You understand and agree, that although some of our staff may be professional lawyers, our service to you specifically excludes the giving of any legal advice, accounting, tax, or professional advice. A separate agreement with one of our affiliated law firms or accounting firms can be entered into if such professional advice is sought. Liability for any advice given is explicitly excluded under this Agreement.

 

  1. General

 

13.1 Relationship with other clients

We provide services to other clients, some of whom may be in competition with you or have interests which conflict with your own. We will not be prevented or restricted by virtue of our relationship with you under this Contract from providing services to other clients.

 

13.2 Waiver

A failure or delay by a party in exercising a power or right given to it under this Contract does not operate as a waiver of that power or right; nor does a single or partial exercise of a power or right prevent any other further exercise of it. A waiver by a party of a power or right given to it under this Contract does not affect any other provision of this Contract.

 

13.3 Warranties

You accept and acknowledge that we have not made any warranties or guarantees of any nature in respect of the services or satisfactory conclusion of the Services or with respect to the economic, financial or other results which you may experience as a result of the provision of the Services.

 

13.4 Address for service

Any written notice to be given to a party may be delivered in person, by letter, by electronic mail, or by facsimile transmission, to:

(a) in the case of notices to us, to our address, appearing in our engagement letter, confirmation letter or proposal; and:

(b) in the case of notices to you, to the address last notified by you.

 

13.5 Disputes

If any dispute arises between us we will attempt to resolve the dispute in good faith by senior level negotiations. Where both of us agree that it may be beneficial, we will seek to resolve the dispute through mediation.

 

13.6 Jurisdiction

This agreement will be governed under the laws of NSW.

 

13.7 Force majeure

Neither of us will be liable to the other for any delay or failure to fulfill their obligations under this Contract to the extent that any such delay or failure arises from causes beyond their control, including but not limited to fire, floods, acts of God, acts or regulations of any governmental or supernatural authority, war, riot, terrorist activities, strikes, lockouts and industrial disputes.

 

13.8 Entire agreement

This Contract forms the entire agreement between us relating to the Services.

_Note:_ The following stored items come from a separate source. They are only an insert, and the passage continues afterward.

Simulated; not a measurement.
{"formula": "RbCuHfTe3", "space_group": "P2_1/m", "property": "relaxed structure and formation energy", "method": {"name": "r²SCAN+rVV10", "program": "dft"}, "notes": ["The values with spin–orbit coupling rest on a further run, with no atom moved. All the others leave it out.", "The hull is built from a list of measured and predicted phases of these elements, in the same method. Most of those were relaxed by a learned potential and then loosely by DFT, which in a few left the potential's cell as it was.", "In our tests the cohesive energies of 22 transition metals missed by 0.4 eV per atom on average, and a compound carries its elements' errors in proportion.", "A label such as Te1 counts that element's sites, in the structure's order.", "The formation energy is relative to bcc Rb, fcc Cu, hcp Hf and trigonal Te.", "Our list of phases has no other structure of this formula, so none was compared.", "Its two gaps alone don't show whether spin–orbit coupling has inverted the bands.", "r²SCAN+rVV10 puts Cu's and Ag's filled d levels too high, so such a compound's gap is typically 0.6 to 1.1 eV too narrow, and can close.", "With spin–orbit coupling a gap in r²SCAN+rVV10 is usually too narrow, unless the bands are inverted, so it needn't be nearer the real one than the gap without."], "caution": "Some of these results are doubtful; see the notes after them.", "values": {"formation_energy_eV_per_atom": -0.906, "energy_above_hull_meV_per_atom": 0, "cohesive_energy_eV_per_atom": 4.1, "band_gap_eV": 0.21, "gap_is_direct": false, "least_direct_gap_eV": 0.23, "density_g_per_cm3": 6.32, "volume_Å3_per_atom": 31.11, "magnetic_order": "none", "formation_energy_with_spin_orbit_eV_per_atom": -0.898, "band_gap_with_spin_orbit_eV": 0.1, "least_direct_gap_with_spin_orbit_eV": 0.13, "dimensions_of_bonding": 3, "is_polar": false, "nearest_neighbours_Å": {"Cu–Te": 2.61, "Hf–Te": 2.79, "Rb–Te": 3.58}, "neighbours": {"Rb": "7 Te at 3.58 to 3.86 Å", "Cu": "4 Te (1 at 2.61, 2 at 2.63 and 1 at 2.67 Å), 2 Cu at 2.91 Å and 2 Hf at 3.25 Å [CuTe₄ tetrahedron, angles 102 to 113°]", "Hf": "6 Te at 2.79 to 2.97 Å and 2 Cu at 3.25 Å [HfTe₆ octahedron, angles 82 to 100°]", "Te1": "1 Cu at 2.61 Å, 2 Hf at 2.88 Å and 3 Rb (2 at 3.63 and 1 at 3.86 Å)", "Te2": "3 Cu (2 at 2.63 and 1 at 2.67 Å), 1 Hf at 2.79 Å and 2 Rb at 3.60 Å", "Te3": "3 Hf (2 at 2.93 and 1 at 2.97 Å) and 2 Rb at 3.58 Å"}, "lowest_mixture_of_other_formulas": [{"formula": "Rb2Cu2HfTe4", "space_group": "C222", "share_of_atoms": 0.5, "formation_energy_eV_per_atom": -0.85, "structure_is_by_analogy": true}, {"formula": "RbCuHf2Te5", "space_group": "Cmcm", "share_of_atoms": 0.5, "formation_energy_eV_per_atom": -0.932, "structure_is_from": "our own calculations"}], "energy_above_that_mixture_meV_per_atom": -15}, "structure": {"cell": {"a": 9.467, "b": 4.141, "c": 10.343, "beta": 112.98}, "sites": [["Rb", "2e", 0.2651, 0.25, 0.2372], ["Cu", "2e", 0.4166, 0.25, 0.9005], ["Hf", "2e", 0.8051, 0.25, 0.333], ["Te", "2e", 0.3928, 0.25, 0.64], ["Te", "2e", 0.7206, 0.25, 0.0427], ["Te", "2e", 0.9679, 0.25, 0.6436]], "relaxed_in": "r²SCAN+rVV10", "before_relaxation": {"source": "a calculated one, made by putting other elements into a structure from the Materials Project or the Crystallography Open Database and relaxing it with the learned potential PET-OMat", "space_group": "P2_1/m", "cell": {"a": 9.359, "b": 4.164, "c": 11.005, "beta": 115.15}, "sites": [["Rb", "2e", 0.2429, 0.25, 0.22], ["Cu", "2e", 0.4138, 0.25, 0.8992], ["Hf", "2e", 0.8042, 0.25, 0.3263], ["Te", "2e", 0.4001, 0.25, 0.6565], ["Te", "2e", 0.7303, 0.25, 0.0507], ["Te", "2e", 0.9558, 0.25, 0.6272]]}}, "notes_on_the_results": {"notes": ["DFT reaches this structure both by itself and after a learned potential has taken the relaxation's first steps. No distortion of lower symmetry was looked for, except any that an order of spins or orbitals brings, so the crystal may be unstable against one.", "With a gap as narrow as this crystal's, r²SCAN+rVV10 can put the wrong valley lowest, as it does in Ge.", "Through its 4 Te, Cu shares edges with 2 Cu and 2 Hf, and corners with 2 Cu (Cu–Te–Cu 104°) and 1 Hf. Through its 6 Te, Hf shares edges with 2 Cu and 4 Hf, and a corner with 1 Cu. That count leaves out Rb.", "No moments survive from a start with parallel spins.", "The band gap is indirect, from Γ to the zone-boundary point k = (0, 0, 0.5). The least direct gap lies at Γ. Here k is in the reciprocal axes of the conventional cell."], "on_the_method": {"known_error": "On compounds with a large volume per atom in our tests, it missed measured formation enthalpies by 0.06 eV per atom and volumes by 1.7% on average. Its competing phases and elements may have used any of our builds. Put on one zero, their energies agreed within 0.13 meV per atom in nine of ten, but about one magnetic run in fifty ended in another state."}}, "run_times": {"relaxation_and_ground_state": ["The learned potential PET-MAD, first guess at the structure, which DFT may not use (12 atoms): 12 s on 4 vCPUs (AMD EPYC).", "r²SCAN+rVV10 single point, 5 runs (12 atoms): from 17 s (36 k-points, light settings) to 35 s (30 k-points, spin-polarised) on 4 vCPUs (Intel Xeon), summing to 2.3 min.", "r²SCAN+rVV10 single point, 3 runs (12 atoms): from 9 s (128 k-points) to 19 s (120 k-points) on 16 vCPUs (Intel Xeon), summing to 42 s.", "r²SCAN+rVV10 relaxation, 2 runs (12 atoms): 10 s (30 k-points, 7 steps) and 20 s (63 k-points, 6 steps) on 16 vCPUs (Intel Xeon).", "r²SCAN+rVV10 single point with band energies, 3 runs (12 atoms, 60 k-points): from 9 s (bands at 10 k-points) to 27 s (bands at 120 k-points) on 16 vCPUs (Intel Xeon), summing to 55 s.", "r²SCAN+rVV10+SOC single point with band energies, 2 runs (12 atoms, 36 k-points): 26 s (bands at 14 k-points) and 31 s (with a search for the band edges over many further k-points) on 16 vCPUs (Intel Xeon).", "Together these used 59 vCPU-minutes."]}}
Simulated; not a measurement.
{"formula": "CeVO4", "space_group": "I4_1/amd", "property": "relaxed structure and ground state", "method": {"name": "vdW-DF3-opt2", "program": "VASP 6.6.1", "in_general": "The crystal is relaxed with density functional theory in VASP, a plane-wave PAW code, using vdW-DF3-opt2, a nonlocal van der Waals functional, with spin. DFT starts from a learned potential's guess (PET-MAD or PET-OMat) where that lies near the starting structure, and from the starting structure too where the guess goes far. A few collinear magnetic orders are tried wherever a moment survives, and the relaxation keeps the starting symmetry unless such an order lowers it. All this is at 0 K, for perfectly ordered crystals, without zero-point energy, spin–orbit coupling or a Hubbard U. VASP gives the energies, forces and stresses, and our own optimiser moves the atoms and the cell, with the stress corrected for the finite cutoff.", "caveats": ["This functional's exchange is a GGA's, which makes a magnetic insulator's gap far too narrow, or closes it. In our test rev-vdW-DF2 gave NiCl₂ 1.0 eV, where HSE06 gave 4.2.", "A partly filled f shell can have several states, which VASP didn't search, so this one may not be the lowest. We haven't tested this functional against measurements on such crystals.", "The ground state's runs didn't search the filling of the open d or f shell, so a state of lower energy, perhaps with a gap, may have been missed."]}, "notes": ["Ce's 4f electrons are in the valence. Functionals often place such levels poorly, and we haven't tested vdW-DF3-opt2 on them.", "This functional's exchange is a GGA's, which makes a magnetic insulator's gap far too narrow, or closes it. In our test rev-vdW-DF2 gave NiCl₂ 1.0 eV, where HSE06 gave 4.2.", "A partly filled f shell can have several states, which VASP didn't search, so this one may not be the lowest. We haven't tested this functional against measurements on such crystals."], "structure": {"origin_choice": 2, "cell": {"a": 7.302, "c": 6.449}, "sites": [["Ce", "4a", 0, 0.75, 0.125], ["V", "4b", 0, 0.25, 0.375], ["O", "16h", 0, 0.0677, 0.2036]], "relaxed_in": "vdW-DF3-opt2", "starting_structure": "a measured one from the Crystallography Open Database", "before_relaxation": {"space_group": "I4_1/amd", "origin_choice": 2, "cell": {"a": 7.383, "c": 6.485}, "sites": [["Ce", "4a", 0, 0.75, 0.125], ["V", "4b", 0, 0.25, 0.375], ["O", "16h", 0, 0.0717, 0.2066]]}}, "values": {"volume_Å3_per_atom": 14.33, "density_g_per_cm3": 4.93, "formation_energy_eV_per_atom": -3.142, "band_gap_eV": 0.0, "magnetic_order": "ferromagnetic", "net_spin_moment_μB_per_formula_unit": 1.0, "largest_atomic_spin_moment_μB": 0.72}, "measured": ["Measured at an unlisted temperature: a = 7.383 Å and c = 6.485 Å (Zeitschrift für Naturforschung B 45, 598, 1990; COD 7223689). The relaxed volume is 2.7% smaller. In the measured cell, the relaxed fractional coordinates put every atom within 0.04 Å of its measured place."], "notes_on_the_results": {"notes": ["Relaxed CeVO₄: space group I4_1/amd, 12 atoms in the primitive cell, 14.33 Å³ per atom, 4.93 g/cm³", "Neighbours: Ce has 8 O (4 at 2.37 and 4 at 2.50 Å) [distorted CeO₈ triangular dodecahedron]. V has 4 O at 1.73 Å [VO₄ tetrahedron, angles 101 to 114°]. O has 1 V at 1.73 Å and 2 Ce at 2.37 and 2.50 Å. The shortest Ce–V distance is 3.22 Å, Ce–Ce 3.99 Å and V–V 3.99 Å.", "Formation energy: −3.142 eV per atom, from fcc Ce (space group Fm-3m), bcc V (space group Im-3m) and O₂ molecules.", "Magnetism: ferromagnetic, with a net moment of 1.00 μB per formula unit (μ₀M = 0.136 T). The moments within atomic spheres, whose radii are about 0.4 of each atom's shortest bond and so grow with it, are Ce 0.72, V 0.18 μB.", "This is the lowest state found from 16 collinear starts. On the structure relaxed from parallel spins, rougher runs with fewer k-points give the states these energies in meV per Ce, by the share of Ce–Ce pairs that are opposed: parallel, 0; 1/4 at 3.99 Å and half at 6.09 Å (no moment on V), +28; half at 3.99 Å and half at 6.09 Å (0.1 μB on V), +36; half at 3.99 Å and all at 6.09 Å (no moment on V), +41. With each relaxed and with the full k-points, the best other state lies 28 meV per Ce higher. The list leaves out further states, from +48 up.", "The V ions lie on a symmetry axis with their d level partly filled. Uniform strains that split it led to no clearly lower state, but no run started from a Jahn–Teller distortion that alternates from ion to ion. So vdW-DF3-opt2 could have missed a gap that needs such a distortion, or an order of the orbitals or charges.", "Band gap (vdW-DF3-opt2): none, so it is a metal. The density of states at the Fermi level, averaged over about 0.1 eV, is 1.00 per eV per atom. Its spin polarisation is 100%, in favour of the majority spin. It is a half-metal: the minority spin has a gap of 3.20 eV, with the Fermi level 3.08 eV above the gap's lower edge."]}, "run_times": {"this_calculation": ["VASP, vdW-DF3-opt2 single point, 14 runs (12 atoms): from 82 s (3×3×3 k-mesh, spin-polarised, light settings) to 13 min (72 k-points, spin-polarised, light settings) on 16 vCPUs, summing to 47 min.", "VASP, vdW-DF3-opt2 single point, 8 runs (24 atoms, spin-polarised): from 8.3 min (48 k-points, light settings) to 70 min (64 k-points, light settings) on 32 vCPUs, summing to 3.6 h.", "The learned potential PET-OMat, finite-difference Hessian to precondition DFT's relaxation, 4 runs: from 8 s (24 atoms) to 11 s (12 atoms) on 4 vCPUs, summing to 37 s.", "VASP, vdW-DF3-opt2 relaxation, 3 runs (12 atoms, spin-polarised): from 10 min (5×5×5 k-mesh, 4 steps) to 16 min (256 k-points, 3 steps) on 16 vCPUs (Intel Xeon), summing to 38 min.", "VASP, vdW-DF3-opt2 relaxation (24 atoms, 128 k-points, spin-polarised, 3 steps): 49 min on 32 vCPUs (Intel Xeon).", "VASP, vdW-DF3-opt2 single point with band energies (12 atoms, 256 k-points, bands at 117 k-points, spin-polarised): 16 min on 16 vCPUs (AMD EPYC).", "Together these used 168 vCPU-hours."]}}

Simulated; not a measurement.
{"formula": "Y6Co2Bi", "space_group": "Immm", "property": "electric field gradients and quadrupole couplings", "method": {"name": "r²SCAN", "program": "dft", "known_error": "In our tests on 74 crystals, none a known magnet or with a U, 83 quadrupole couplings lay typically 10% from the measured ones, but small ones can be far off, and in four salts with nearly degenerate d orbitals Fe's Mössbauer splittings were mostly 1.6 to 3 times too large."}, "notes": ["The gradients are for atoms at rest. Vzz is the tensor's principal value of largest size. A coupling is the size of eQVzz/h, for the isotope's tabulated quadrupole moment Q (Stone, IAEA, INDC(NDS)-0833, 2021, and for Bi arXiv:2503.19488). A site's number counts its element's sites in the structure's order. The gradients are calculated with harder PAW data than usual, which can change the gradients at elements other than Bi by about a tenth.", "Spin–orbit coupling is left out, which can move the gradients at and beside Bi. In our tests it moved some heavy elements' by next to nothing, and Bi's in Bi₂Se₃ by over half.", "The remaining notes are on the crystal's structure and ground state.", "r²SCAN puts the magnetic metals Cr, Fe and Co too low in energy beside many of their compounds, so one that has been made can seem unstable, most of all where that element is among its competing phases.", "r²SCAN can give a metal moments that are too large, or that the real one lacks, and can choose the wrong order."], "caution": "Some of these results are doubtful; see the notes after them.", "structure": {"cell": {"a": 9.514, "b": 9.818, "c": 10.127}, "sites": [["Y", "8l", 0, 0.2925, 0.2373], ["Y", "8m", 0.1798, 0, 0.1738], ["Y", "8n", 0.2848, 0.3189, 0], ["Co", "4g", 0, 0.1604, 0], ["Co", "4i", 0, 0, 0.3909], ["Bi", "2b", 0, 0.5, 0.5], ["Bi", "2d", 0.5, 0, 0.5]], "relaxed_in": "r²SCAN", "starting_structure": "a calculated one from the Alexandria database"}, "values": {"sites": {"Y1": {"Vzz_1e21_V_per_m2": -2.56, "asymmetry": 0.38}, "Y2": {"Vzz_1e21_V_per_m2": 2.48, "asymmetry": 0.6}, "Y3": {"Vzz_1e21_V_per_m2": -11.5, "asymmetry": 0.5}, "Co1": {"Vzz_1e21_V_per_m2": -3.67, "asymmetry": 0.1, "isotope": "59Co", "quadrupole_coupling_size_MHz": 37.3, "highest_NQR_line_MHz": 7.98}, "Co2": {"Vzz_1e21_V_per_m2": 4.66, "asymmetry": 0.84, "isotope": "59Co", "quadrupole_coupling_size_MHz": 47.3, "highest_NQR_line_MHz": 9.37}, "Bi1": {"Vzz_1e21_V_per_m2": -14.5, "asymmetry": 0.57, "Vzz_axis": "along c", "isotope": "209Bi", "quadrupole_coupling_size_MHz": 148, "highest_NQR_line_MHz": 24.0}, "Bi2": {"Vzz_1e21_V_per_m2": 8.79, "asymmetry": 0.09, "Vzz_axis": "towards a neighbouring Co", "isotope": "209Bi", "quadrupole_coupling_size_MHz": 89.7, "highest_NQR_line_MHz": 14.9}}}, "ground_state": {"method": "r²SCAN", "program": "dft", "energy_above_hull_meV_per_atom": 59, "magnetic_order": "antiferromagnetic"}, "notes_on_the_results": {"notes": ["By Löwdin's projections, Bi1's p orbital along the axis of Vzz holds 1.33 electrons, and the two across it 1.28 each on average; Bi2's p orbital along the axis of Vzz holds 1.24 electrons, and the two across it 1.27 each on average. These counts move charge from anions to cations, so they compare only between sites with like neighbours, and to about 0.03 electron. In our tests an imbalance of under 0.2 electron followed the gradient poorly.", "At Y1, Y2, Y3, Co1 and Co2, a coarser mesh of k-points may change the gradient by up to a quarter, or by 0.04 × 10²¹ V/m² where it is small.", "The gradients are those of the magnetic state, whose order, uneven filling of the orbitals or slight distortion can give a site a gradient or an asymmetry that the structure's symmetry forbids. Where it makes a site's atoms differ, the largest is given. Vzz runs from −11.5 to −11.0 at Y3. An NQR line leaves out the hyperfine field of that order, which would split it.", "Where the asymmetry is near 1, Vzz's sign and axis say little."]}, "run_times": {"this_property": ["r²SCAN single point with electric field gradients, 2 runs (36 atoms, spin-polarised, 800 eV cutoff): 9.7 min (63 k-points) and 32 min (108 k-points) on 16 vCPUs (Intel Xeon).", "r²SCAN single point (36 atoms, 96 k-points, spin-polarised): 6.4 min on 16 vCPUs (Intel Xeon).", "Together these used 13 vCPU-hours."]}}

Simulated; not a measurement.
{"formula": "Ti3PdPt2ZnIn2", "space_group": "Amm2", "property": "relaxed structure and formation energy", "method": {"name": "r²SCAN", "program": "dft", "known_error": "On alloys and other crystals with few anions or none in our tests, it missed measured formation enthalpies by 0.05 eV per atom and volumes by 1.5% on average. Its competing phases and elements may have used any of our builds. Put on one zero, their energies agreed within 0.13 meV per atom in nine of ten, but about one magnetic run in fifty ended in another state."}, "notes": ["A learned potential took the relaxation's first steps, and DFT finished it. No distortion of lower symmetry was looked for, except any that an order of spins or orbitals brings, so the crystal may be unstable against one.", "The values with spin–orbit coupling rest on a further run, with no atom moved and the spins started along c. All the others leave it out.", "The hull is built from a list of measured and predicted phases of these elements, in the same method. Most of those were relaxed by a learned potential and then loosely by DFT, which in a few left the potential's cell as it was.", "In our tests the cohesive energies of 22 transition metals missed by 0.4 eV per atom on average, and a compound carries its elements' errors in proportion.", "The states at the Fermi level are averaged over about 0.1 eV.", "A label such as Ti1 counts that element's sites, in the structure's order.", "Our list of phases has no other structure of this formula, so none was compared.", "r²SCAN can give a metal moments that are too large, or that the real one lacks, and can choose the wrong order."], "values": {"formation_energy_eV_per_atom": -0.667, "energy_above_hull_meV_per_atom": 31, "cohesive_energy_eV_per_atom": 4.64, "band_gap_eV": 0.0, "states_at_fermi_level_per_eV_per_atom": 0.29, "unenhanced_sommerfeld_coefficient_mJ_per_K2_per_mol_of_atoms": 0.68, "density_g_per_cm3": 10.4, "volume_Å3_per_atom": 16.59, "magnetic_order": "antiferromagnetic", "kind_of_order_is_decided_in_this_method": true, "net_moment_μB_per_formula_unit": 0.0, "formation_energy_with_spin_orbit_eV_per_atom": -0.664, "band_gap_with_spin_orbit_eV": 0.0, "states_at_fermi_level_with_spin_orbit_per_eV_per_atom": 0.29, "dimensions_of_bonding": 3, "is_polar": true, "nearest_neighbours_Å": {"Pd–Zn": 2.56, "Pt–Zn": 2.65, "Pd–In": 2.7, "Ti–Pd": 2.74, "Ti–Pt": 2.75}, "neighbours": {"Ti1": "4 Pt at 2.76 Å, 2 Zn at 2.77 Å, 2 Ti at 2.99 Å, 4 In at 3.06 Å and 1 Pd at 3.23 Å", "Ti2": "1 Pd at 2.74 Å, 4 Pt (2 at 2.75 and 2 at 2.90 Å), 2 Zn at 2.93 Å, 2 Ti at 2.99 Å and 4 In (2 at 2.99 and 2 at 3.07 Å)", "Pd": "2 Zn at 2.56 Å, 4 In at 2.70 Å, 3 Ti (2 at 2.74 and 1 at 3.23 Å) and 2 Pd at 2.99 Å", "Pt": "1 Zn at 2.65 Å, 6 Ti (2 at 2.75, 2 at 2.76 and 2 at 2.90 Å), 2 In at 2.76 Å and 2 Pt at 2.99 Å", "Zn": "2 Pd at 2.56 Å, 2 Pt at 2.65 Å, 6 Ti (2 at 2.77 and 4 at 2.93 Å) and 2 Zn at 2.99 Å [anticuboctahedron]", "In": "2 Pd at 2.70 Å, 2 Pt at 2.76 Å, 2 In at 2.99 Å and 6 Ti (2 at 2.99, 2 at 3.06 and 2 at 3.07 Å) [anticuboctahedron]"}, "shortest_distances_of_other_pairs_Å": {"Zn–In": 3.85}, "lowest_mixture_of_other_formulas": [{"formula": "TiPtZn", "space_group": "Cmcm", "share_of_atoms": 0.333, "formation_energy_eV_per_atom": -0.786, "structure_is_by_analogy": true}, {"formula": "Pd2In3", "space_group": "P-3m1", "share_of_atoms": 0.278, "formation_energy_eV_per_atom": -0.556, "structure_is_from": "the Materials Project"}, {"formula": "Ti5Pt3", "space_group": "P-4m2", "share_of_atoms": 0.267, "formation_energy_eV_per_atom": -0.866, "structure_is_by_analogy": true}, {"formula": "Ti2In5", "space_group": "P4/mbm", "share_of_atoms": 0.078, "formation_energy_eV_per_atom": -0.251, "structure_is_from": "the Materials Project"}, {"formula": "Ti3Pt", "space_group": "Pm-3n", "share_of_atoms": 0.044, "formation_energy_eV_per_atom": -0.694, "structure_is_from": "the Materials Project"}], "energy_above_that_mixture_meV_per_atom": 31}, "structure": {"cell": {"a": 2.988, "b": 13.078, "c": 7.644}, "sites": [["Ti", "2a", 0, 0, 0], ["Ti", "4d", 0, 0.184, 0.405], ["Pd", "2a", 0, 0, 0.5771], ["Pt", "4e", 0.5, 0.166, 0.1052], ["Zn", "2b", 0.5, 0, 0.3048], ["In", "4e", 0.5, 0.1403, 0.7471]], "relaxed_in": "r²SCAN", "before_relaxation": {"source": "a calculated one from the Open Quantum Materials Database", "space_group": "Amm2", "cell": {"a": 3.063, "b": 13.066, "c": 7.631}, "sites": [["Ti", "2a", 0, 0, 0], ["Ti", "4d", 0, 0.1859, 0.3955], ["Pd", "2a", 0, 0, 0.5714], ["Pt", "4e", 0.5, 0.165, 0.0983], ["Zn", "2b", 0.5, 0, 0.3019], ["In", "4e", 0.5, 0.1397, 0.7387]]}}, "notes_on_the_results": {"notes": ["The formation energy is relative to ω-Ti (lower in r²SCAN than its usual form), fcc Pd (ferromagnetic in r²SCAN, unlike the real metal; the moments lower that metal by about 10 meV per Pd atom), fcc Pt, hcp Zn and tetragonal In.", "Its electrons could fill whole bands, but these overlap the next by at least 1.07 eV."]}, "run_times": {"relaxation_and_ground_state": ["The learned potential PET-MAD, first guess at the structure, which DFT may not use (9 atoms): 11 s on 4 vCPUs (AMD EPYC).", "r²SCAN single point, 6 runs (9 atoms): from 19 s (270 k-points, light settings) to 40 s (320 k-points, spin-polarised, light settings) on 4 vCPUs (AMD EPYC), summing to 3.1 min.", "r²SCAN single point, 8 runs (spin-polarised): from 14 s (9 atoms, 270 k-points, light settings) to 45 s (18 atoms, 234 k-points, light settings) on 16 vCPUs, summing to 4.2 min.", "r²SCAN relaxation, 3 runs (spin-polarised): from 15 s (9 atoms, 240 k-points, 2 steps) to 66 s (18 atoms, 300 k-points, 5 steps) on 16 vCPUs (AMD EPYC), summing to 2.3 min.", "r²SCAN single point, 4 runs (18 atoms, spin-polarised, light settings): from 2.3 min (135 k-points) to 4.2 min (150 k-points) on 16 vCPUs (AMD EPYC), summing to 12 min.", "r²SCAN single point with band energies (18 atoms, 300 k-points, bands at 167 k-points, spin-polarised): 80 s on 16 vCPUs (AMD EPYC).", "r²SCAN single point with density of states (18 atoms, 72 k-points, 576-point k-mesh for the density of states, spin-polarised): 37 s on 16 vCPUs (AMD EPYC).", "r²SCAN+SOC single point with density of states (18 atoms, 72 k-points, 576-point k-mesh for the density of states): 1.9 min on 16 vCPUs (AMD EPYC).", "Together these used 6.3 vCPU-hours."]}}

It replaces and supersedes any previous proposals, correspondence, understandings or other communications (written or oral).

 

13.9 Validity of contract terms and severance

If any provision of this Contract is held to be invalid, in whole or in part, such provision shall be deemed not to form part of, and will be severed from, the Contract. The enforceability of the remainder of the Contract will not be affected.

 

13.10 Variation

This Agreement can only be varied in writing by mutual agreement of the parties.

 

14 Assistance with audits

 

14.1 Unless otherwise specified in our engagement letter, we will assist with any government audits that may arise as a result of our Services.

 

14.2 Unless otherwise specified in our engagement letter, our assistance with audits that relate to the R&D Tax Incentive will be limited to 10 hours per year. Thereafter we will be entitled to charge a fee for our assistance with the audit. This fee will be agreed in writing prior to work commencing on the audit response.

 

14.3 For the Export Market Development Grant (EMDG), our fees do not include assistance with an appeal of an AusTrade determination. Should the Client wish to appeal an AusTrade determination, Rimon will be entitled to charge a fee for assistance with this process.

 

14.3 You are obligated to notify Us of an audit as well as include Us in the audit process.

 

14.4 Our assistance with audits is only included where we have prepared and submitted the application for the particular grant and year being audited. Where Rimon has not prepared or submitted the grant application, Rimon will assist with the audit process at the Client's request but a fee will be charged for this.

 

14.5 If an external service provider is required to assist with an audit, this cost will passed onto the Client and will be agreed in writing before being incurred.